# Directions for this task:
In the passage on delta dipole antennas mounted on a square tower, what is the tower 11 covered with?
═══ Document segment ═══
DETAILED DESCRIPTION OF PREFERRED EMBODIMENTS
With reference now to the drawing and more particularly FIG. 1
thereof, there is shown an embodiment of the invention in which
commercially available Alford type 4730 delta dipole antennas are
arranged in layers of four seated upon respective sides of a square
tower. A square tower 11 is covered with a conducting sheet 12. An
upper layer of delta dipoles such as 13, two of which are visible,
and a lower layer of dipole elements such as 14, two of which are
visible are mounted upon respective sides of the square tower 11. A
conducting shelf 15 is midway between dipoles 13 and 14, all of
which are sandwiched by an upper conducting shelf 16 and a lower
conducting shelf 17. Each of the shelves 17, 15 and 16 are
preferably substantially congruent of the shape shown. Each shelf
may be made of solid conducting material or screen-like material as
shown, preferably having a long straight side, such as 21 generally
parallel to the tower face and a shorter straight side, such as 22
that is centered about a corner of the tower and perpendicularly
bisected by a plane passing through the tower diagonal passing
through that corner.
═══ Given data ═══
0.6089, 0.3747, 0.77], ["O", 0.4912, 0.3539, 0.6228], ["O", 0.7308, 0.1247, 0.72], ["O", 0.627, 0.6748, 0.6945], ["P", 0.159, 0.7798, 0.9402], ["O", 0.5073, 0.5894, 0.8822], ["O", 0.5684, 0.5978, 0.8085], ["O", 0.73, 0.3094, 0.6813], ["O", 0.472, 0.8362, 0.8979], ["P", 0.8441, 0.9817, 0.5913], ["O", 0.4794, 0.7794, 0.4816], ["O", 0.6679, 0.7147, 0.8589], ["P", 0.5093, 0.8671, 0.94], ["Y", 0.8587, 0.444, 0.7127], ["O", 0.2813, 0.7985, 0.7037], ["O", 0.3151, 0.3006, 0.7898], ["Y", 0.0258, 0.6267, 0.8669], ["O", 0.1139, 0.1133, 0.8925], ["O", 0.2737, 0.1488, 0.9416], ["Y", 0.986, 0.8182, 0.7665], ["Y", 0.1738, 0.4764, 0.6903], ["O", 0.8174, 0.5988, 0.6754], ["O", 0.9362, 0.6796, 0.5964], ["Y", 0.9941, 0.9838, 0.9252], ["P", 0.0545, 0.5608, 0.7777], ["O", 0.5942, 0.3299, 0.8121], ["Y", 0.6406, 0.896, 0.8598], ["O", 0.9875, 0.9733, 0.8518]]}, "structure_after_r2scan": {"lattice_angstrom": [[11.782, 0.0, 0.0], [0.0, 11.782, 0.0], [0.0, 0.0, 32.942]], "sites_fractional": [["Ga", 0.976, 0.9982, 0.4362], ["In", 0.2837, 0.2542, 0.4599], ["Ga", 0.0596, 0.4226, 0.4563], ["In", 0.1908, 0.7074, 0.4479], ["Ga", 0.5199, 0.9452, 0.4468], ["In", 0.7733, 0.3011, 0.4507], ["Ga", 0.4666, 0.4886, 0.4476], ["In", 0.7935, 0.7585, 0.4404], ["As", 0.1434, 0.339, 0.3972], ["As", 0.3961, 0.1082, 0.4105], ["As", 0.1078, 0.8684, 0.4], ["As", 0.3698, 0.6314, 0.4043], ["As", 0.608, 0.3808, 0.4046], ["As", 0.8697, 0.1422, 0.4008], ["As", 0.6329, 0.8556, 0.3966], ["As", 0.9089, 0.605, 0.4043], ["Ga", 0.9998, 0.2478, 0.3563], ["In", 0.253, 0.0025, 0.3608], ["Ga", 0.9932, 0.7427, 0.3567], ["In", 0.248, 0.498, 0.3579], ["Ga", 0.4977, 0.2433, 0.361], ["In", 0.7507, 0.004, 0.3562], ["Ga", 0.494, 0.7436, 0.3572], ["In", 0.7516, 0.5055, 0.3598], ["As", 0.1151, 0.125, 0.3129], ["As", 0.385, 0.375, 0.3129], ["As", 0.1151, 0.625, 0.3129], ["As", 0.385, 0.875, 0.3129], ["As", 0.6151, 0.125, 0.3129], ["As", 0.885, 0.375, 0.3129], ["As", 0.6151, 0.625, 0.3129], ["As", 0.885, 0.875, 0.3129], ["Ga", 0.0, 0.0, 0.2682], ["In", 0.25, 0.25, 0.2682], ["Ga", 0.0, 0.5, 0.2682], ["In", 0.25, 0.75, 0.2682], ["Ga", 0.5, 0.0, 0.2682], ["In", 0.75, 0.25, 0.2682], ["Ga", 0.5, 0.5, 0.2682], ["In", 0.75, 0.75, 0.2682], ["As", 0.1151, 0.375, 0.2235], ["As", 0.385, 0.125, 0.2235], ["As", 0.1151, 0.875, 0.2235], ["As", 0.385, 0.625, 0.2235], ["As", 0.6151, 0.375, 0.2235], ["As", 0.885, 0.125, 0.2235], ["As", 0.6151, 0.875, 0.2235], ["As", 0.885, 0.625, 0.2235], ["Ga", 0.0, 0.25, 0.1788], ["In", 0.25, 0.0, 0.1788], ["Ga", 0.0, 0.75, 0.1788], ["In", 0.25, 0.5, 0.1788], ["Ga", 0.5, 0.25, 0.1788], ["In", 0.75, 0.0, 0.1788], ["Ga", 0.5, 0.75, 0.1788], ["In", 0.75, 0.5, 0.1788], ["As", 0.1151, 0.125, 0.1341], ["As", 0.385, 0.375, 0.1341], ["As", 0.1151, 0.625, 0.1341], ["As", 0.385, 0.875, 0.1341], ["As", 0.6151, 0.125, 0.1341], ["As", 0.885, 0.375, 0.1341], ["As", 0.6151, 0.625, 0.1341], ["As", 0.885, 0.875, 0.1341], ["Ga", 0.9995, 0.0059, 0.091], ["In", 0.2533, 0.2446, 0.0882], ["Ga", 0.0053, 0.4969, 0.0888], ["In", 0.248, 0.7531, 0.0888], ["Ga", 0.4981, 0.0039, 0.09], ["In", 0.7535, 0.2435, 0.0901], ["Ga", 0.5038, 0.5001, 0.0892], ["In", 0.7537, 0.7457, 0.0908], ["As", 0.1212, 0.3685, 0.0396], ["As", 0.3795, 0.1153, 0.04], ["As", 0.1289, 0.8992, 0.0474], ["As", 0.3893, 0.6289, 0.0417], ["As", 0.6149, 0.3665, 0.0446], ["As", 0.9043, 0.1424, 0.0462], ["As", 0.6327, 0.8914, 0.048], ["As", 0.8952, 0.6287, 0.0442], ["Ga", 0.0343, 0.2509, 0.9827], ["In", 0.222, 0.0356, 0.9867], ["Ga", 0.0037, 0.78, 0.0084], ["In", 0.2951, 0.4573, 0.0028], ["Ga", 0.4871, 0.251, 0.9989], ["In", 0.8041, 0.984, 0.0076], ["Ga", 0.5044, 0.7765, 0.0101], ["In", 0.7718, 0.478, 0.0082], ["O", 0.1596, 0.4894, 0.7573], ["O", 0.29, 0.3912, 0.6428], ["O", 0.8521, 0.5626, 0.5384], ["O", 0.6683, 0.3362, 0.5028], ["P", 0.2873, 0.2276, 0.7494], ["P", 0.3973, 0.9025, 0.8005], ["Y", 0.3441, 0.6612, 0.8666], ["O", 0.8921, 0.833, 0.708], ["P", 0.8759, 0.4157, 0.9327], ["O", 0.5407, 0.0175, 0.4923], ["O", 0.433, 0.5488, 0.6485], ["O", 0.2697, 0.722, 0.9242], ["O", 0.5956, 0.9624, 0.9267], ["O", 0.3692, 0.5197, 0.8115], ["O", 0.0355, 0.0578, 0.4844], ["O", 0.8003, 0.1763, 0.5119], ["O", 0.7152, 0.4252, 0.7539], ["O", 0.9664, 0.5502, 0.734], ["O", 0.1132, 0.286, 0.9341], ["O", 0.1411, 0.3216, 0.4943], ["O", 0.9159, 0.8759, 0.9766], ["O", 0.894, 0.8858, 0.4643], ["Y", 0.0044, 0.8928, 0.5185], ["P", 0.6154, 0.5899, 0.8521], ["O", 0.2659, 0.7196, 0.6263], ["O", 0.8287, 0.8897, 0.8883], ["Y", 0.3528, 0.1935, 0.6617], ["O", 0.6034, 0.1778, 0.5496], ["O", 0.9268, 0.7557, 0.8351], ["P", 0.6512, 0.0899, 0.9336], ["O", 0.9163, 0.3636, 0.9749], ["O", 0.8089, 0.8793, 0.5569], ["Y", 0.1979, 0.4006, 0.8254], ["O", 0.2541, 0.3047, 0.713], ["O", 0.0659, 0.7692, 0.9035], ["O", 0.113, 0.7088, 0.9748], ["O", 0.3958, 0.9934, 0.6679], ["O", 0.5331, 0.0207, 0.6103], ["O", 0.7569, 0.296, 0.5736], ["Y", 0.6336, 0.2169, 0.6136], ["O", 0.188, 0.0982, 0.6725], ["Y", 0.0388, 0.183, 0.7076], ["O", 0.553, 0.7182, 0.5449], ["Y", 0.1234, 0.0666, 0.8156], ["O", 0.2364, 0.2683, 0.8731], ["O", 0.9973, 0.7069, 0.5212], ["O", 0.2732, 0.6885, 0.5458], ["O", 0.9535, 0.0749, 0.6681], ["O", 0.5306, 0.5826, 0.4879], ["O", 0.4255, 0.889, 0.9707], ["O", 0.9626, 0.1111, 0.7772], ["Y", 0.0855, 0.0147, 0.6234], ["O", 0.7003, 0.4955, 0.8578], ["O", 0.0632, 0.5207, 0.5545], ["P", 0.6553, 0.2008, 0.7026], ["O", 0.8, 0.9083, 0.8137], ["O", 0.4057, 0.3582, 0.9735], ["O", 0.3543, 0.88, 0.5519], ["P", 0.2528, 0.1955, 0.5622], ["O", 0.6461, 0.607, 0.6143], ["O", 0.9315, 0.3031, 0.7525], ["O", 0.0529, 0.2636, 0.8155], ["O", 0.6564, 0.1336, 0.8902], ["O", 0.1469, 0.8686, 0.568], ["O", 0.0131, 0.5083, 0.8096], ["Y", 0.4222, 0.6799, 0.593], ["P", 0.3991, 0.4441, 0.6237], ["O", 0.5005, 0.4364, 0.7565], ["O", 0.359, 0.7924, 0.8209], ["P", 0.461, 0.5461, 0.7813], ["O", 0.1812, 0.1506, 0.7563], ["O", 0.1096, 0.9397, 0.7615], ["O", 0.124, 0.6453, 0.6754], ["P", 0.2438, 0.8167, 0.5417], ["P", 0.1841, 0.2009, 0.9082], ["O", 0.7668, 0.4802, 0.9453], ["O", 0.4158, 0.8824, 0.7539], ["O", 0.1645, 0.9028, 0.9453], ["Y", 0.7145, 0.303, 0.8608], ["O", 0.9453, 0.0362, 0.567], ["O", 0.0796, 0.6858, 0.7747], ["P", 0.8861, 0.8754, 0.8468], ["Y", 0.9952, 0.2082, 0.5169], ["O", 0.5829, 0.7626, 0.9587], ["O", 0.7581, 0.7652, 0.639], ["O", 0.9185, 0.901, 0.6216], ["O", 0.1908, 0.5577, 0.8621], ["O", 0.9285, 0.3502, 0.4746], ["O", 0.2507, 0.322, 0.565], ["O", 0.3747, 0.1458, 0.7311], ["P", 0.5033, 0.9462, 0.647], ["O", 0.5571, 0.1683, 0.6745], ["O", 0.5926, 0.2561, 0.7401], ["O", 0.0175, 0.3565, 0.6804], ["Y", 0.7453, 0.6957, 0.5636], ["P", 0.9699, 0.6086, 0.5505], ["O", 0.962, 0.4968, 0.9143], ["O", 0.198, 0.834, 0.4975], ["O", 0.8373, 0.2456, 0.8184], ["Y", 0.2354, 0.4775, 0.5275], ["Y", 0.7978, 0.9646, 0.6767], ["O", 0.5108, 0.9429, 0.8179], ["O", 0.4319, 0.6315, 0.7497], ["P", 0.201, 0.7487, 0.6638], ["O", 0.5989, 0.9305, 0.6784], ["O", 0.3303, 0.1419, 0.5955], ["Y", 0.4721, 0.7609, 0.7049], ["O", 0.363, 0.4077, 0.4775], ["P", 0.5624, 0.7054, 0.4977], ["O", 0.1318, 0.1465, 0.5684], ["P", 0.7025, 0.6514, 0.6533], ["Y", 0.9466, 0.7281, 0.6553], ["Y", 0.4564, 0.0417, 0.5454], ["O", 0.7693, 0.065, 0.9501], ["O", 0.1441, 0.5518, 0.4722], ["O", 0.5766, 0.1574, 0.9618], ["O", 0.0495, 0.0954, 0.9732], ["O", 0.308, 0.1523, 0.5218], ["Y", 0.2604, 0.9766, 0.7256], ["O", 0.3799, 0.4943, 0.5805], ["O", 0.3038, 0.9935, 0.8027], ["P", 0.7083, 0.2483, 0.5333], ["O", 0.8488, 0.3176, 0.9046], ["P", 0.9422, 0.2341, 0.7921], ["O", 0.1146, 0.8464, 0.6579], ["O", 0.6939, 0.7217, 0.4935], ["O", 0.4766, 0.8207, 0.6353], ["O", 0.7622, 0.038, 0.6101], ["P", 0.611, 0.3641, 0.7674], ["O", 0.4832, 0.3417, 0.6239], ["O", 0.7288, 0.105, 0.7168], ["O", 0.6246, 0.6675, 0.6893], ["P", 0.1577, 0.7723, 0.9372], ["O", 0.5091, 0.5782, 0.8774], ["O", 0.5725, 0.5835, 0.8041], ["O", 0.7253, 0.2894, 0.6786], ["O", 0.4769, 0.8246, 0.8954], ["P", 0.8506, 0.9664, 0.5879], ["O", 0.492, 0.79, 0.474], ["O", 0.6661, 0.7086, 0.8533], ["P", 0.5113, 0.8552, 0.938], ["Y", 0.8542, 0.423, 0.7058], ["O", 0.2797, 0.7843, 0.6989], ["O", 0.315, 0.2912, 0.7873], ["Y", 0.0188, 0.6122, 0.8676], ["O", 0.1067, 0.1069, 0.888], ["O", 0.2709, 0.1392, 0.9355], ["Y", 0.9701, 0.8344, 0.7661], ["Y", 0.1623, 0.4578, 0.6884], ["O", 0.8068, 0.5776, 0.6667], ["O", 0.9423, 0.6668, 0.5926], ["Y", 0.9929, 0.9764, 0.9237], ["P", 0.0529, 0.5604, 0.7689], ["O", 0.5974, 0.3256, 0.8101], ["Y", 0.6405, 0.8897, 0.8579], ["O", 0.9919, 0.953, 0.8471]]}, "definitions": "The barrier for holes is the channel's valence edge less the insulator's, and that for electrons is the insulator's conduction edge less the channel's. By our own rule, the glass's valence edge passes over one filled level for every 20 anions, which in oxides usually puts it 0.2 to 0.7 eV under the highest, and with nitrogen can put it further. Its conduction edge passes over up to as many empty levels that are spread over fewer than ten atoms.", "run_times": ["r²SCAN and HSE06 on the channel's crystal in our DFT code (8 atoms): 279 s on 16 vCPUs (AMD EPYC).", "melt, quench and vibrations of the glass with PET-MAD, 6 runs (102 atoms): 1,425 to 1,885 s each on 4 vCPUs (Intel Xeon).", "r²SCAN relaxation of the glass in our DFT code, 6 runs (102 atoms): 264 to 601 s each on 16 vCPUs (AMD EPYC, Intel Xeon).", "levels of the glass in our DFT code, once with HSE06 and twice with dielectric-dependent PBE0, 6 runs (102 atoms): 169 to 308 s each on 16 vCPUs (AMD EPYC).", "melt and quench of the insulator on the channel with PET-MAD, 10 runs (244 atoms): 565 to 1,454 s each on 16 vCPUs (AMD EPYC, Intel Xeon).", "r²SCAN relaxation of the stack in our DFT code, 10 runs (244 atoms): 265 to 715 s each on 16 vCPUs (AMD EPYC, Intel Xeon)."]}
═══
# Result:
A conducting sheet 12.